Bug #63439 | REGEXP does not work properly with umlauts | ||
---|---|---|---|
Submitted: | 26 Nov 2011 17:19 | Modified: | 28 Nov 2011 8:35 |
Reporter: | mik gigs | Email Updates: | |
Status: | Verified | Impact on me: | |
Category: | MySQL Server: DML | Severity: | S3 (Non-critical) |
Version: | 5.5.8, 5.1.60 | OS: | Any (Windows 7, Mac OS X) |
Assigned to: | CPU Architecture: | Any |
[26 Nov 2011 17:19]
mik gigs
[26 Nov 2011 19:58]
Peter Laursen
Interesting! I think this is test case enough (same result on 5.0.90, 5.1.60 and 5.5.18): SET NAMES utf8; -- ascii SELECT 'a' REGEXP '^[a]'; -- 1 SELECT 'a' REGEXP '^[a]$'; -- 1 -- umlauts SELECT 'ä' REGEXP '^[ä]'; -- 1 SELECT 'ä' REGEXP '^[ä]$'; -- 0 -- Danish special letters SELECT 'å' REGEXP '^[å]'; -- 1 SELECT 'å' REGEXP '^[å]$'; -- 0 -- Spanish ñ and Czech/Slovak ž not affected SELECT 'ñ' REGEXP '^[ñ]$'; -- 1 SELECT 'ž' REGEXP '^[ž]$';-- 1 SET CHARACTER_SET_CONNECTION = latin1; SELECT 'ä' REGEXP '^[ä]$'; -- 1 SELECT 'å' REGEXP '^[å]$'; -- 1 -- oops?? Weird IMHO! Peter (not a MySQL person)
[26 Nov 2011 20:07]
Valeriy Kravchuk
Verified with 5.1.60 on Mac OS X: macbook-pro:5.1 openxs$ bin/mysql -uroot test Reading table information for completion of table and column names You can turn off this feature to get a quicker startup with -A Welcome to the MySQL monitor.
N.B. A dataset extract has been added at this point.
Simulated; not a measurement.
{"formula": "ZrInSn2", "space_group": "P4/mmm", "property": "Mössbauer parameters", "of": {"nucleus": "119Sn"}, "method": {"name": "r²SCAN", "program": "dft", "known_error": "In our tests its isomer shifts missed 27 measured ones by 0.12 mm/s on average, and its splittings were typically a quarter off, and too large for tin(II)."}, "notes": ["The parameters are for atoms at rest. Velocities are for the γ ray of 23.87 keV. The splitting has the sign of eQVzz, for the excited level's tabulated quadrupole moment Q of −132 mb (Stone, IAEA, INDC(NDS)-0833, 2021).", "The isomer shift is against CaSnO₃ or SnO₂, from the density at the nucleus by a straight line that is fitted to the measured shifts of 27 sites. How well it ranks similar crystals hasn't been tested.", "Spin–orbit coupling is left out, which can move the gradients at and beside In and Sn. In our tests it moved some heavy elements' by next to nothing, and Bi's in Bi₂Se₃ by over half.", "The remaining notes are on the crystal's structure and ground state.", "r²SCAN puts grey tin, the reference for Sn, about 0.1 eV per atom too far below white tin, the metal (against the real difference in Mehl et al., arXiv:2010.07168). So a metal's formation energy can be about 0.1 eV too high for each Sn atom, as our fit to measured intermetallics also finds, with a wide scatter. That changes its energy above the hull only where elemental Sn is a competing phase."], "values": {"sites": {"Sn": {"isomer_shift_mm_per_s": 2.17, "quadrupole_splitting_mm_per_s": -0.84, "Vzz_1e21_V_per_m2": 10.2, "asymmetry": 0, "Vzz_axis": "along c (towards a neighbouring Sn)"}}}, "structure": {"cell": {"a": 3.916, "c": 6.188}, "sites": [["Zr", "1a", 0, 0, 0], ["In", "1b", 0, 0, 0.5], ["Sn", "2h", 0.5, 0.5, 0.2398]], "relaxed_in": "r²SCAN", "starting_structure": "a calculated one from the Alexandria database"}, "ground_state": {"method": "r²SCAN", "program": "dft", "energy_above_hull_meV_per_atom": 103, "magnetic_order": "none"}, "notes_on_the_results": {"notes": ["By Löwdin's projections, Sn's valence shell holds 1.40 s and 2.69 p electrons, of which the p orbital along the axis of Vzz holds 0.81 electrons, and the two across it 0.94 each on average. These counts move charge from anions to cations, so they compare only between sites with like neighbours, and to about 0.03 electron. In our tests an imbalance of under 0.2 electron followed the gradient poorly. In a few test crystals an s electron was worth about +3.6 mm/s of shift, and a p electron −0.4."]}, "run_times": {"this_property": ["r²SCAN single point with electric field gradients (4 atoms, 10,400 k-points): 18 s on 16 vCPUs (Intel Xeon).", "r²SCAN single point with electric field gradients (4 atoms, 4,050 k-points): 12 s on 4 vCPUs (AMD EPYC).", "r²SCAN single point (4 atoms, 2,268 k-points): 19 s on 4 vCPUs (Intel Xeon).", "Together these used 6.9 vCPU-minutes."]}}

Commands end with ; or \g. Your MySQL connection id is 5 Server version: 5.1.60 Source distribution Copyright (c) 2000, 2011, Oracle and/or its affiliates. All rights reserved. Oracle is a registered trademark of Oracle Corporation and/or its affiliates. Other names may be trademarks of their respective owners. Type 'help;' or '\h' for help. Type '\c' to clear the current input statement. mysql> set names utf8; Query OK, 0 rows affected (0.00 sec) mysql> SELECT 'ä' REGEXP '^[ä]'; +---------------------+ | 'ä' REGEXP '^[ä]' | +---------------------+ | 1 | +---------------------+ 1 row in set (0.00 sec) mysql> SELECT 'ä' REGEXP '^[ä]$'; +----------------------+ | 'ä' REGEXP '^[ä]$' | +----------------------+ | 0 | +----------------------+ 1 row in set (0.00 sec) mysql> SET CHARACTER_SET_CONNECTION = latin1; Query OK, 0 rows affected (0.00 sec) mysql> SELECT 'ä' REGEXP '^[ä]$'; +----------------------+ | 'ä' REGEXP '^[ä]$' | +----------------------+ | 1 | +----------------------+ 1 row in set (0.00 sec) ...
[26 Nov 2011 20:16]
mik gigs
Valeriy this is not a solution. Unicode characters means unicode. I think you could understand me, that the world uses not only latin characters but also cyrillic and etc. My dbs are all in unicode, changes in start and ending symbols should not change the behavior of regexp
[26 Nov 2011 20:55]
Peter Laursen
@mik .. I think you don't understand. Valeriy *verified* the bug. That is what his job is as a MySQL supporter. Next MySQL developers will have to *fix* the bug (and/or the MySQL documentation team will have to *document* the behaviour at least). That is the workflow between different MySQL teams in Oracle organization - and also was like that in the time of MySQL AB and Sun. So this is in progress now - simply! Valeriy played the ball to the developers and they are sweating now (I hope)!
[28 Nov 2011 8:35]
mik gigs
Sure, guys. I was little bit confused by that, because infact in my case i utilized changes in codings to process my data(in same manner as Valeriy tested it). Have a good day.
[9 Nov 2016 14:00]
Micha Heigl
This goes even further: select "aä" regexp "a." => returns 1 select "äa" regexp ".a" => returns 1 select "aäa" regexp "a.a" => returns 0 So as soon as an umlaut is used somewhere in the middle the regex misses it. Tried this with 5.7.16 I can't believe this bug is still unresolved since 5 years.